### INSTRUCTIONS FOR THE TASK
Each line below from the one containing "r²SCAN+rVV10 run on In-doped" through the one containing "HSE06 hybrid DFT run on charge-compensated" is to be given again exactly, and no line outside that span.
══ RECORD EXCERPTS
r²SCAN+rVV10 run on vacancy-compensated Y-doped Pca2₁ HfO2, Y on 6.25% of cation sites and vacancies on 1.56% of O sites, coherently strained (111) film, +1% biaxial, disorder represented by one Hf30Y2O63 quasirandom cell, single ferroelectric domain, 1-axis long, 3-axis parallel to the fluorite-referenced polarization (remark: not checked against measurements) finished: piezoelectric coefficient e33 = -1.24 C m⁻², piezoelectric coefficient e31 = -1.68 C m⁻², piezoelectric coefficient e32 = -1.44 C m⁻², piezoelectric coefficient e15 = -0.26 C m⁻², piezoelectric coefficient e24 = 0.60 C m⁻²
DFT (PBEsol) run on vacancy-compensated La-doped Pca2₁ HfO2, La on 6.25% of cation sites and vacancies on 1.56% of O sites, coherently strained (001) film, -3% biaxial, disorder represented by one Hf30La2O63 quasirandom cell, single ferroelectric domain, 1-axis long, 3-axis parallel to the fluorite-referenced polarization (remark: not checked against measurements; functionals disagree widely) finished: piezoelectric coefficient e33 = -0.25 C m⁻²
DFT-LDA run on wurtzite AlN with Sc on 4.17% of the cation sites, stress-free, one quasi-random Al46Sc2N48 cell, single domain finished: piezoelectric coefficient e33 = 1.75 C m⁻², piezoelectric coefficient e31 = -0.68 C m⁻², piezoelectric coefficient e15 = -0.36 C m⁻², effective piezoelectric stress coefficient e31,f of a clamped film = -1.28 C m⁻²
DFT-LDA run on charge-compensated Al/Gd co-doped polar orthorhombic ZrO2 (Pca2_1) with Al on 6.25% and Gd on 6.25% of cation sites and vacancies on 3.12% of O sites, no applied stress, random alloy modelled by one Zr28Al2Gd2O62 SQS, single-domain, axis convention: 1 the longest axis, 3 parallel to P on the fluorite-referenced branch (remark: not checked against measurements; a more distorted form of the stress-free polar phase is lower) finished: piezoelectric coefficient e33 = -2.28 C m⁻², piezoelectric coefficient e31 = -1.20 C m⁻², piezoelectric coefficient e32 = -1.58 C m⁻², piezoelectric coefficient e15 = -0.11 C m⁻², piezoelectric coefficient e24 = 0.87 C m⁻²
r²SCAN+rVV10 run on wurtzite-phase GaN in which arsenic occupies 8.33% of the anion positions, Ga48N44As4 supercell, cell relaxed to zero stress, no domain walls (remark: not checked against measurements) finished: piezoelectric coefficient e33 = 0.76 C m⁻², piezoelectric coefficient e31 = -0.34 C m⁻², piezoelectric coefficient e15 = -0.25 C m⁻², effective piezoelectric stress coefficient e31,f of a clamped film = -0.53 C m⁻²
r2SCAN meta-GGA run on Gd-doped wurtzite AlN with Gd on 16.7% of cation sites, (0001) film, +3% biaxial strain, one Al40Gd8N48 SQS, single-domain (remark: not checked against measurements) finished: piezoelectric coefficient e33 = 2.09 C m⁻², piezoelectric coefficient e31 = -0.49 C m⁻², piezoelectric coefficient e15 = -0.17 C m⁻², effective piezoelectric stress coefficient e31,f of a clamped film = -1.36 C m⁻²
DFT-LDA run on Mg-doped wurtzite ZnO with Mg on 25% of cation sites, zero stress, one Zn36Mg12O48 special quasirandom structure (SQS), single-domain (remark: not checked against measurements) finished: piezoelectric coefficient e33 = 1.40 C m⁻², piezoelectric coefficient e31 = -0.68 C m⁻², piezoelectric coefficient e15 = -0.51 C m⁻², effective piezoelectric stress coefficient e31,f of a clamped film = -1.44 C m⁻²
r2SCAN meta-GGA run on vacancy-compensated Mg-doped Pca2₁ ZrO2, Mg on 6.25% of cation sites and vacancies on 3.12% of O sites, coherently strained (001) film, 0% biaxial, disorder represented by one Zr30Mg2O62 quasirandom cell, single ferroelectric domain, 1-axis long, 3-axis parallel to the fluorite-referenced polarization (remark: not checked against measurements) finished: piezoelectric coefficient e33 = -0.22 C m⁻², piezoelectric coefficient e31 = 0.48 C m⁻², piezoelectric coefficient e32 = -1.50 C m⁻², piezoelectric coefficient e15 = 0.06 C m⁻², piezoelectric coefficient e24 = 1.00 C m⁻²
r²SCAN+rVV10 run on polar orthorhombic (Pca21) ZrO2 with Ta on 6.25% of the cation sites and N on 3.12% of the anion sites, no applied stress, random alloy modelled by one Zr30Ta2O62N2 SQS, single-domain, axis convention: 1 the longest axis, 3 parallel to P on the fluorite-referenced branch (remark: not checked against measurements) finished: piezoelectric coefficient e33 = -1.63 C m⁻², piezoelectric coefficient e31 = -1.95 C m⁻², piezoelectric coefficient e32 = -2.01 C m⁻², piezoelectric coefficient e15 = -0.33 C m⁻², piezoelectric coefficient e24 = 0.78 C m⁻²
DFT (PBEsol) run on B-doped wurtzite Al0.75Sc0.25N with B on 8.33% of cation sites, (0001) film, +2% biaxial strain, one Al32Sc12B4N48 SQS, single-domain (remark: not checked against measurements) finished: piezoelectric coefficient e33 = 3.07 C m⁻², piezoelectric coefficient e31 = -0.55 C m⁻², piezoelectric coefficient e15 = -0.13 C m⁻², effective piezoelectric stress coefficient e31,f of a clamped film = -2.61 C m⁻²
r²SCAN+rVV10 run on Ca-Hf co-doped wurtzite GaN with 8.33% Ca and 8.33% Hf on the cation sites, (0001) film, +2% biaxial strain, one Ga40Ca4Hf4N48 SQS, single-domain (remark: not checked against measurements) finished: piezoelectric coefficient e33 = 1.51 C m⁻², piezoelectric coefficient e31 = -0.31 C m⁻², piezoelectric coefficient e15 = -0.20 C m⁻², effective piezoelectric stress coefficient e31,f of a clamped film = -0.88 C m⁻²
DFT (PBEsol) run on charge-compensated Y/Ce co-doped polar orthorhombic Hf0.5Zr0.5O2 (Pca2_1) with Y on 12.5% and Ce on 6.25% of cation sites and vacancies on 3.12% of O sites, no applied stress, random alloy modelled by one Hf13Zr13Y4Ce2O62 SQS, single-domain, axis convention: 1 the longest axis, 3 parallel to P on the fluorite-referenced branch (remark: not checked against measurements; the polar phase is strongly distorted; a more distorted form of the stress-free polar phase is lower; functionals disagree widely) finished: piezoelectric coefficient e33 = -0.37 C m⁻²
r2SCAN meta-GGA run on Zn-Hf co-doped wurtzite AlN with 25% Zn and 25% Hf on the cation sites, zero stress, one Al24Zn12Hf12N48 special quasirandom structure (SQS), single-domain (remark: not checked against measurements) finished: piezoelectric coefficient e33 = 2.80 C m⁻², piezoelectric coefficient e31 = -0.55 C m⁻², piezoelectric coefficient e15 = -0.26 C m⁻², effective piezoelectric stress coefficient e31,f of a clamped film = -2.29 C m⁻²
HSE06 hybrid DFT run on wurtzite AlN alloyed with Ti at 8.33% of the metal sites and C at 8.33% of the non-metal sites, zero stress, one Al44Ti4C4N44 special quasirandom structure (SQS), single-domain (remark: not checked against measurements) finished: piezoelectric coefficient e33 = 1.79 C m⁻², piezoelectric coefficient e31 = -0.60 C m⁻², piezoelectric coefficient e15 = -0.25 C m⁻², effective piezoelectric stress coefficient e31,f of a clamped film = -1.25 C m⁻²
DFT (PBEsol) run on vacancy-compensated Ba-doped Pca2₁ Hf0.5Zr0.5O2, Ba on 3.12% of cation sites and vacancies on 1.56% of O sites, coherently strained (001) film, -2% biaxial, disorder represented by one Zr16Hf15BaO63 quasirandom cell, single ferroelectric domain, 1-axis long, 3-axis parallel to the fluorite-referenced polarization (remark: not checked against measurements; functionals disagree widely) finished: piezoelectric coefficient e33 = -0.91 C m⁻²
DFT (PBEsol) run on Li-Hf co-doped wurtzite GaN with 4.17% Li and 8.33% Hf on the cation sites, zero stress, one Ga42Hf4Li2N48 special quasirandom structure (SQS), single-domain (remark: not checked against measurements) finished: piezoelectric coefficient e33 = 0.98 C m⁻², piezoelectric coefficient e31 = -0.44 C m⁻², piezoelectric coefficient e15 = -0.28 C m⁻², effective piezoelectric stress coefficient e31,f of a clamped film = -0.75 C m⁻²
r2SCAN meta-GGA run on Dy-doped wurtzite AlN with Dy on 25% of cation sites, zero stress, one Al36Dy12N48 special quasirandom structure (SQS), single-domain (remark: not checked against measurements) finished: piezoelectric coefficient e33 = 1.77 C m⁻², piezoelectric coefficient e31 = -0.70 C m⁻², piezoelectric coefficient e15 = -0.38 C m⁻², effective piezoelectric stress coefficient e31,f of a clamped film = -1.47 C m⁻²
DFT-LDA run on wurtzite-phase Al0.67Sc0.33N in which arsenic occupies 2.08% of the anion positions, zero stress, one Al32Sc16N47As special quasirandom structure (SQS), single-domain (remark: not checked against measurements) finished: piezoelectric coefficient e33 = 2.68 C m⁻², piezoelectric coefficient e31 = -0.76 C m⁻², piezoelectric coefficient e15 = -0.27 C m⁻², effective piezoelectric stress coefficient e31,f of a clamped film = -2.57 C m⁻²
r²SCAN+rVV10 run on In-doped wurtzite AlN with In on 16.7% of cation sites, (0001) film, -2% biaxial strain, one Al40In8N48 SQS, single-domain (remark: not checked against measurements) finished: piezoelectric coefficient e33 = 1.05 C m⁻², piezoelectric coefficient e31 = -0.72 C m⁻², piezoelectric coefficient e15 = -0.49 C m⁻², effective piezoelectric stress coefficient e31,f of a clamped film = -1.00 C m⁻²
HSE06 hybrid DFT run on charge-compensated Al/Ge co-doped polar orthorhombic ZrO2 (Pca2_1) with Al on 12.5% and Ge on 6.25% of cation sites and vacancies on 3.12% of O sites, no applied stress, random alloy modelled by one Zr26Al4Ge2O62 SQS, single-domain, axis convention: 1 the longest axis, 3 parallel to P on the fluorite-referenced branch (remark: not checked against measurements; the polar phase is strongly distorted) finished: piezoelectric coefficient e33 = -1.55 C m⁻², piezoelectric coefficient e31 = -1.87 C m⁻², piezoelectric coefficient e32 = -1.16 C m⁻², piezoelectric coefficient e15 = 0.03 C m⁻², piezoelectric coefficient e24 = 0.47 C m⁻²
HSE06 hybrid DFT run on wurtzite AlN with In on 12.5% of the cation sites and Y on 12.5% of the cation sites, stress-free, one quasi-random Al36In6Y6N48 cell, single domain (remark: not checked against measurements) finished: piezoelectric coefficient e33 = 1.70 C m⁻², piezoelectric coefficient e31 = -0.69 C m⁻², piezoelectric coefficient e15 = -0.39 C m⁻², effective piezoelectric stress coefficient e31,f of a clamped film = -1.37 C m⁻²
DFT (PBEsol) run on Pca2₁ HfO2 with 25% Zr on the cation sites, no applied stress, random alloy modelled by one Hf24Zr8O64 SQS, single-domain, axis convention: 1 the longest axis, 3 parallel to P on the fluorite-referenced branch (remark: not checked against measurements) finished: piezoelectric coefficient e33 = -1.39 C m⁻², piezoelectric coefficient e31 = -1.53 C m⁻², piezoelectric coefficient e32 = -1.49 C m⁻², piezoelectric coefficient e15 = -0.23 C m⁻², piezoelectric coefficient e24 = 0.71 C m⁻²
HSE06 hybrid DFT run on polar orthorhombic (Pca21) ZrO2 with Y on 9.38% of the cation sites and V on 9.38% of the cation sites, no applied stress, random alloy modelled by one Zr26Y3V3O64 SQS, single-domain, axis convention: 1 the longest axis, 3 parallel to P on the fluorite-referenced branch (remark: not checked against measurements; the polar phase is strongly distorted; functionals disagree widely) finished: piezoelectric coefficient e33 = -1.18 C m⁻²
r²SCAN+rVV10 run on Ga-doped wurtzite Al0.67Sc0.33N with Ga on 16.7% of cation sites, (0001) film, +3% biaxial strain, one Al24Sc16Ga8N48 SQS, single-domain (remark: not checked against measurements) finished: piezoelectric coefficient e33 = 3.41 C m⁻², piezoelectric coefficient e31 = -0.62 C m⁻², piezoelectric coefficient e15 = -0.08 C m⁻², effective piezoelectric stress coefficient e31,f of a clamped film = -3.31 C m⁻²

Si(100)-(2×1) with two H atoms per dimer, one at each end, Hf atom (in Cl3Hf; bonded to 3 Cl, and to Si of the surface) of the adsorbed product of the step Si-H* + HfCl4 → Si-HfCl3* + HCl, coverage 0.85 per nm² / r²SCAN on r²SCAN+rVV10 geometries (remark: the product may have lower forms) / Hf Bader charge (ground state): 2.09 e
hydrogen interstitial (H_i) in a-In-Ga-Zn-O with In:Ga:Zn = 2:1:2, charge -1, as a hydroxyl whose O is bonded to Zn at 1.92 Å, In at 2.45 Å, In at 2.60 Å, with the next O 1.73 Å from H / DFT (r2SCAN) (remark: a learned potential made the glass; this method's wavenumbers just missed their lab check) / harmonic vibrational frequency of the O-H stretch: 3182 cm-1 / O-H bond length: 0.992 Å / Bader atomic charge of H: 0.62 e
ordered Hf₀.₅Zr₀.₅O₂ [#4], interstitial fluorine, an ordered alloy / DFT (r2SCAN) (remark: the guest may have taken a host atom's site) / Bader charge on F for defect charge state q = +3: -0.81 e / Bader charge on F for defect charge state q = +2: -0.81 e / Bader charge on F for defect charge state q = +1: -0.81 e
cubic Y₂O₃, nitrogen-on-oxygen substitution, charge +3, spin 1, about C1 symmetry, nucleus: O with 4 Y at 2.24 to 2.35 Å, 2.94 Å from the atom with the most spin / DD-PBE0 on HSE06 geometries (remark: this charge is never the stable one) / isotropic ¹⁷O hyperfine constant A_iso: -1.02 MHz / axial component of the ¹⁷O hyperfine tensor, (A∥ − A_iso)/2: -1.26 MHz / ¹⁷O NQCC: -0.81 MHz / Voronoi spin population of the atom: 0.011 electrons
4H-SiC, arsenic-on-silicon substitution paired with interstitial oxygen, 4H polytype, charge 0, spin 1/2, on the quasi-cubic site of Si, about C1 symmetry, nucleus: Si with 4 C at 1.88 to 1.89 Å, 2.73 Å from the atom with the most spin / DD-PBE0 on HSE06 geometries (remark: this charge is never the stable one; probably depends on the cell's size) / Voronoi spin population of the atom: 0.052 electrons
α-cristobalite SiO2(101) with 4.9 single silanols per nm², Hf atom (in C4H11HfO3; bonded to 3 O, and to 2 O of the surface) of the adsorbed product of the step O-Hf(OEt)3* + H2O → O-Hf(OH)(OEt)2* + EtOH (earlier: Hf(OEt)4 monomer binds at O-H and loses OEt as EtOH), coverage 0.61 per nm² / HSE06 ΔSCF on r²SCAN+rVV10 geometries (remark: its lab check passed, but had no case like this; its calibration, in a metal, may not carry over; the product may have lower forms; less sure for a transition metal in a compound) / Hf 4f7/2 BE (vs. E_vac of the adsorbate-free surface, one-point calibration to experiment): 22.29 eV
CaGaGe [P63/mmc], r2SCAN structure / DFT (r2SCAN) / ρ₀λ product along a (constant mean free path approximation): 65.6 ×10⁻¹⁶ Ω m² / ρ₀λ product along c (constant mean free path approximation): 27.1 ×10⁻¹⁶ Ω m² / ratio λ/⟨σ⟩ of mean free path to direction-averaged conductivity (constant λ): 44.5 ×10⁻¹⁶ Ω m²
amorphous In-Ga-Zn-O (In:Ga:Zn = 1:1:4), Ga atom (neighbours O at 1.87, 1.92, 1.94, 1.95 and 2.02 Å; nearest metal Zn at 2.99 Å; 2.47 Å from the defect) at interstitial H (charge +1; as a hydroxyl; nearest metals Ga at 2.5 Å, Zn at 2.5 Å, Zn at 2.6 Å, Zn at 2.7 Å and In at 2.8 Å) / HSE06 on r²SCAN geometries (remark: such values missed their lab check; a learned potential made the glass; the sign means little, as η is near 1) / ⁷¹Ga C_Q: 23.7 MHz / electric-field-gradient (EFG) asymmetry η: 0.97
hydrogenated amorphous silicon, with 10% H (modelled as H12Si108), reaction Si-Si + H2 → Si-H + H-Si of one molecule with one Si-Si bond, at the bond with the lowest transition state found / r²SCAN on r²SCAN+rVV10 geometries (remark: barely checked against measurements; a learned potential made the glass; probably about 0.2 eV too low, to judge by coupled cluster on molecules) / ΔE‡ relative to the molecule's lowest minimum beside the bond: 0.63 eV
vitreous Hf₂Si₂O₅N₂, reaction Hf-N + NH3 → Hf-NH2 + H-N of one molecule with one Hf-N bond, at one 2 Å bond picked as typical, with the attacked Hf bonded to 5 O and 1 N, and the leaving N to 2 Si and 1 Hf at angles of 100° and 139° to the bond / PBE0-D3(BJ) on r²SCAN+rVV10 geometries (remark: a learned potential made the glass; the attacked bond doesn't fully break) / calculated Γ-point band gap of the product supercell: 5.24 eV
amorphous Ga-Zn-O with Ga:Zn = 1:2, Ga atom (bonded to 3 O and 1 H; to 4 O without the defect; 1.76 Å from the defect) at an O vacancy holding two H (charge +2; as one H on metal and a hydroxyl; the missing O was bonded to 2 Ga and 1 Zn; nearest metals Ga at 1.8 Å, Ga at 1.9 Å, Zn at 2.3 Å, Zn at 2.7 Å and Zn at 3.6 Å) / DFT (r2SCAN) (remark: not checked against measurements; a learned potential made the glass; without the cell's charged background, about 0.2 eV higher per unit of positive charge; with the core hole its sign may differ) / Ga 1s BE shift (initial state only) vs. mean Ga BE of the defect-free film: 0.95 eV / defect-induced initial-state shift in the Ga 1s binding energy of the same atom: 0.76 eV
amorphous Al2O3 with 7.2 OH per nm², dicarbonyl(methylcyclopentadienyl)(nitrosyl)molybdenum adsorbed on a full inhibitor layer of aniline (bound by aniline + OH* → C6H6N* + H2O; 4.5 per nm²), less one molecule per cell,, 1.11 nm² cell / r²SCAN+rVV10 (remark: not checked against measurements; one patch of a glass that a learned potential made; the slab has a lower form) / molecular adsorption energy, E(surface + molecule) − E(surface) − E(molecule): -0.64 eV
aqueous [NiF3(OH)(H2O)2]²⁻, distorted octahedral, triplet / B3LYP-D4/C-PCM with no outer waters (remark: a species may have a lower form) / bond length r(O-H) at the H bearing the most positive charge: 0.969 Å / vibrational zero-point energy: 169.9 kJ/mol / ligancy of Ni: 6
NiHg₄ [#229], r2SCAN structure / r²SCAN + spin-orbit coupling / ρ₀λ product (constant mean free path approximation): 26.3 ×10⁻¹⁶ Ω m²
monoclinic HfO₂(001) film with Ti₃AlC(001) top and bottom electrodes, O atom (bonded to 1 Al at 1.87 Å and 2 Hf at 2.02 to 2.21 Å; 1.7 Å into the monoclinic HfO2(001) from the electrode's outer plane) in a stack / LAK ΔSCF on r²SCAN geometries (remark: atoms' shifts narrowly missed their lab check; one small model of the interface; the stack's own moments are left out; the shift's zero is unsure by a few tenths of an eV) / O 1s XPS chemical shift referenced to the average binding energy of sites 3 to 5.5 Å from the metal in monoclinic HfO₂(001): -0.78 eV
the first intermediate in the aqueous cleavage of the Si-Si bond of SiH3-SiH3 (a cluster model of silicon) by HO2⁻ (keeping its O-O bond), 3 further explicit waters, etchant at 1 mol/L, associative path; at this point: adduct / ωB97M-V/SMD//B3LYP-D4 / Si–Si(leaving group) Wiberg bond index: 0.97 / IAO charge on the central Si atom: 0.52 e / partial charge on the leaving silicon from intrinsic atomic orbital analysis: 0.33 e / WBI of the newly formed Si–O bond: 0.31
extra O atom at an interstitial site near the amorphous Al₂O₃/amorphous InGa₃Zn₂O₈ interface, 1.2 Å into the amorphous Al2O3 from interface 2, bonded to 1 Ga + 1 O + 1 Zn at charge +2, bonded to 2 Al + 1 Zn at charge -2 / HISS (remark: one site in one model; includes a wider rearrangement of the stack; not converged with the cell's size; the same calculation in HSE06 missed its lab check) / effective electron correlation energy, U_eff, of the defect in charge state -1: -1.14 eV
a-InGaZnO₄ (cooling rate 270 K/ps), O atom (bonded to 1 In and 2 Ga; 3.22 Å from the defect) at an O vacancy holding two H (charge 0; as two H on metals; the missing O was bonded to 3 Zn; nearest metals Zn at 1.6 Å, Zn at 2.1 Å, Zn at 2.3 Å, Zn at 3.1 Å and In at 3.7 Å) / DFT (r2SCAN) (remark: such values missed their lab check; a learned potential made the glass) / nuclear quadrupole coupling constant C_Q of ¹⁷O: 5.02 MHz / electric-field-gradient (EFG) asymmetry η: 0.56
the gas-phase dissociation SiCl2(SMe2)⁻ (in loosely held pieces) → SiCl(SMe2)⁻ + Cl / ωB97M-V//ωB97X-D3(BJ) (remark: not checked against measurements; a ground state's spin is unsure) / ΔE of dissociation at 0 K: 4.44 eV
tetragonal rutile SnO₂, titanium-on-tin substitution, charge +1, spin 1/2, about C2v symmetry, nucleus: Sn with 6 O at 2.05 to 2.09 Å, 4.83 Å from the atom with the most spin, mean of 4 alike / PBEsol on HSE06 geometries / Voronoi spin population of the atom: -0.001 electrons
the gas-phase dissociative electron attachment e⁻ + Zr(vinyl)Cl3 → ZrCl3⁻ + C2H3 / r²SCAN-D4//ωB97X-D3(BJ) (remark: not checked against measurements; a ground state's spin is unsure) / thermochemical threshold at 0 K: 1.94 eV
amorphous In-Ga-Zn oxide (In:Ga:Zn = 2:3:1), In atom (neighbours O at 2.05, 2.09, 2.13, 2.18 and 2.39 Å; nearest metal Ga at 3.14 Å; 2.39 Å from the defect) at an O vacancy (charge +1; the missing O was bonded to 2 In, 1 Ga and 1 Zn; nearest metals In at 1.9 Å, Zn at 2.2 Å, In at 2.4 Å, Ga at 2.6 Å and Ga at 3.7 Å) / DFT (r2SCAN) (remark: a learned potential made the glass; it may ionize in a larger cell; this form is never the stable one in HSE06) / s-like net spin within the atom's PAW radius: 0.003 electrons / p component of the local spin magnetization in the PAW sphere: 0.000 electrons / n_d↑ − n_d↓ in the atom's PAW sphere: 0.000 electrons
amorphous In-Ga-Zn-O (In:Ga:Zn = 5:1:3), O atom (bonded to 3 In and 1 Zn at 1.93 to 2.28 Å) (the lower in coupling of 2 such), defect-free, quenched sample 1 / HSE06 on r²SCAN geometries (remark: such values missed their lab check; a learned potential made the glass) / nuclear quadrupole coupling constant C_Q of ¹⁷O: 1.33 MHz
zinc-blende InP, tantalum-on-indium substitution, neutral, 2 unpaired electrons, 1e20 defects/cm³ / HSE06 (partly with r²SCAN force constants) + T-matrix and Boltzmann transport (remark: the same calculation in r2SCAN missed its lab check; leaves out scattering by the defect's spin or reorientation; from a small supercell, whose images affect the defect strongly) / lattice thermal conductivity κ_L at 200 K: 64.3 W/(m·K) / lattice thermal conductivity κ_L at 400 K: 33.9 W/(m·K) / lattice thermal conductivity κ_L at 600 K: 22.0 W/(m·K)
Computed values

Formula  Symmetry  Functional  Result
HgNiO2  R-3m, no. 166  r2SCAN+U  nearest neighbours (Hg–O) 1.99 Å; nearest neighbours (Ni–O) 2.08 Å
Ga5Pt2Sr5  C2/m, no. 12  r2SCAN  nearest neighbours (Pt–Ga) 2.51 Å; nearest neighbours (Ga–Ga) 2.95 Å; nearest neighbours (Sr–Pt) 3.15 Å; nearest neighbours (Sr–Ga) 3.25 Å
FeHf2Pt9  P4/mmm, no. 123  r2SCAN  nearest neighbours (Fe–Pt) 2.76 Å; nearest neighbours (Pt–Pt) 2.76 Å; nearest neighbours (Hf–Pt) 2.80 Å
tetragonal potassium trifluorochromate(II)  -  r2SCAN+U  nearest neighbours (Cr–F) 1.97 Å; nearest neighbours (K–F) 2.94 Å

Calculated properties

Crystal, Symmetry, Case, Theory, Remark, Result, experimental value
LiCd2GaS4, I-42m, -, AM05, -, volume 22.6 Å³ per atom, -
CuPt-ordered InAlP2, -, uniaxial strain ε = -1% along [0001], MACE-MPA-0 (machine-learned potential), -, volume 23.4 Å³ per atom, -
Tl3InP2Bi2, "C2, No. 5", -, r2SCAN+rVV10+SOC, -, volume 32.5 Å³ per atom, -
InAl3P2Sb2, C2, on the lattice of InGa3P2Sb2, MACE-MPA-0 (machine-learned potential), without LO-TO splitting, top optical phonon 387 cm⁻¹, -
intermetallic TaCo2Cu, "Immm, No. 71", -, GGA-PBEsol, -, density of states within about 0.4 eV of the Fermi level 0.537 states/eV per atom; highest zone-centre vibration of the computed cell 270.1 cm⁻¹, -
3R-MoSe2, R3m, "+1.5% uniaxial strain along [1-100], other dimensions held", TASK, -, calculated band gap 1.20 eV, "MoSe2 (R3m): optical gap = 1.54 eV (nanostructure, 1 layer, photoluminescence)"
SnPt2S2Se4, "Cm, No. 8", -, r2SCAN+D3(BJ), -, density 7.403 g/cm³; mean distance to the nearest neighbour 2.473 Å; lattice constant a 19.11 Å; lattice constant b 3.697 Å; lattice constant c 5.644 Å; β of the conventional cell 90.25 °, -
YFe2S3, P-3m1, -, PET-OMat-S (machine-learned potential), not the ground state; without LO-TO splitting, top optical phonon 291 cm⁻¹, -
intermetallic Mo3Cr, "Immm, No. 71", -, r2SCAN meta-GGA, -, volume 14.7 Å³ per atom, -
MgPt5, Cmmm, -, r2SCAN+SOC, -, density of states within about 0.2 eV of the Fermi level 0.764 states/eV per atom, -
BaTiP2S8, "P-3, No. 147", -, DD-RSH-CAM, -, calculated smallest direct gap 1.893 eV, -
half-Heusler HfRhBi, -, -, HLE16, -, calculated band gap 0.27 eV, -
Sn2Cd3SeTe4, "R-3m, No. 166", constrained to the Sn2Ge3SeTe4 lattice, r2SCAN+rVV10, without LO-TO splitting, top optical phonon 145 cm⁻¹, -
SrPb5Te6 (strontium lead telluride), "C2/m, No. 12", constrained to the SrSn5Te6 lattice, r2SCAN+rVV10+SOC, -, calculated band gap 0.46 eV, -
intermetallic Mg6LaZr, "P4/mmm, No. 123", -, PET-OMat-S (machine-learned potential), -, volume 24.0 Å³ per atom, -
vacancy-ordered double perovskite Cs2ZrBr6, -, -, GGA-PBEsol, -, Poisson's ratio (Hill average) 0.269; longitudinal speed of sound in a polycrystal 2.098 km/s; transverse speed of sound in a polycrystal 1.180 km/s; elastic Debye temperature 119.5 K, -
════
### THE COMPLETED TASK
r²SCAN+rVV10 run on In-doped wurtzite AlN with In on 16.7% of cation sites, (0001) film, -2% biaxial strain, one Al40In8N48 SQS, single-domain (remark: not checked against measurements) finished: piezoelectric coefficient e33 = 1.05 C m⁻², piezoelectric coefficient e31 = -0.72 C m⁻², piezoelectric coefficient e15 = -0.49 C m⁻², effective piezoelectric stress coefficient e31,f of a clamped film = -1.00 C m⁻²
HSE06 hybrid DFT run on charge-compensated Al/Ge co-doped polar orthorhombic ZrO2 (Pca2_1) with Al on 12.5% and Ge on 6.25% of cation sites and vacancies on 3.12% of O sites, no applied stress, random alloy modelled by one Zr26Al4Ge2O62 SQS, single-domain, axis convention: 1 the longest axis, 3 parallel to P on the fluorite-referenced branch (remark: not checked against measurements; the polar phase is strongly distorted) finished: piezoelectric coefficient e33 = -1.55 C m⁻², piezoelectric coefficient e31 = -1.87 C m⁻², piezoelectric coefficient e32 = -1.16 C m⁻², piezoelectric coefficient e15 = 0.03 C m⁻², piezoelectric coefficient e24 = 0.47 C m⁻²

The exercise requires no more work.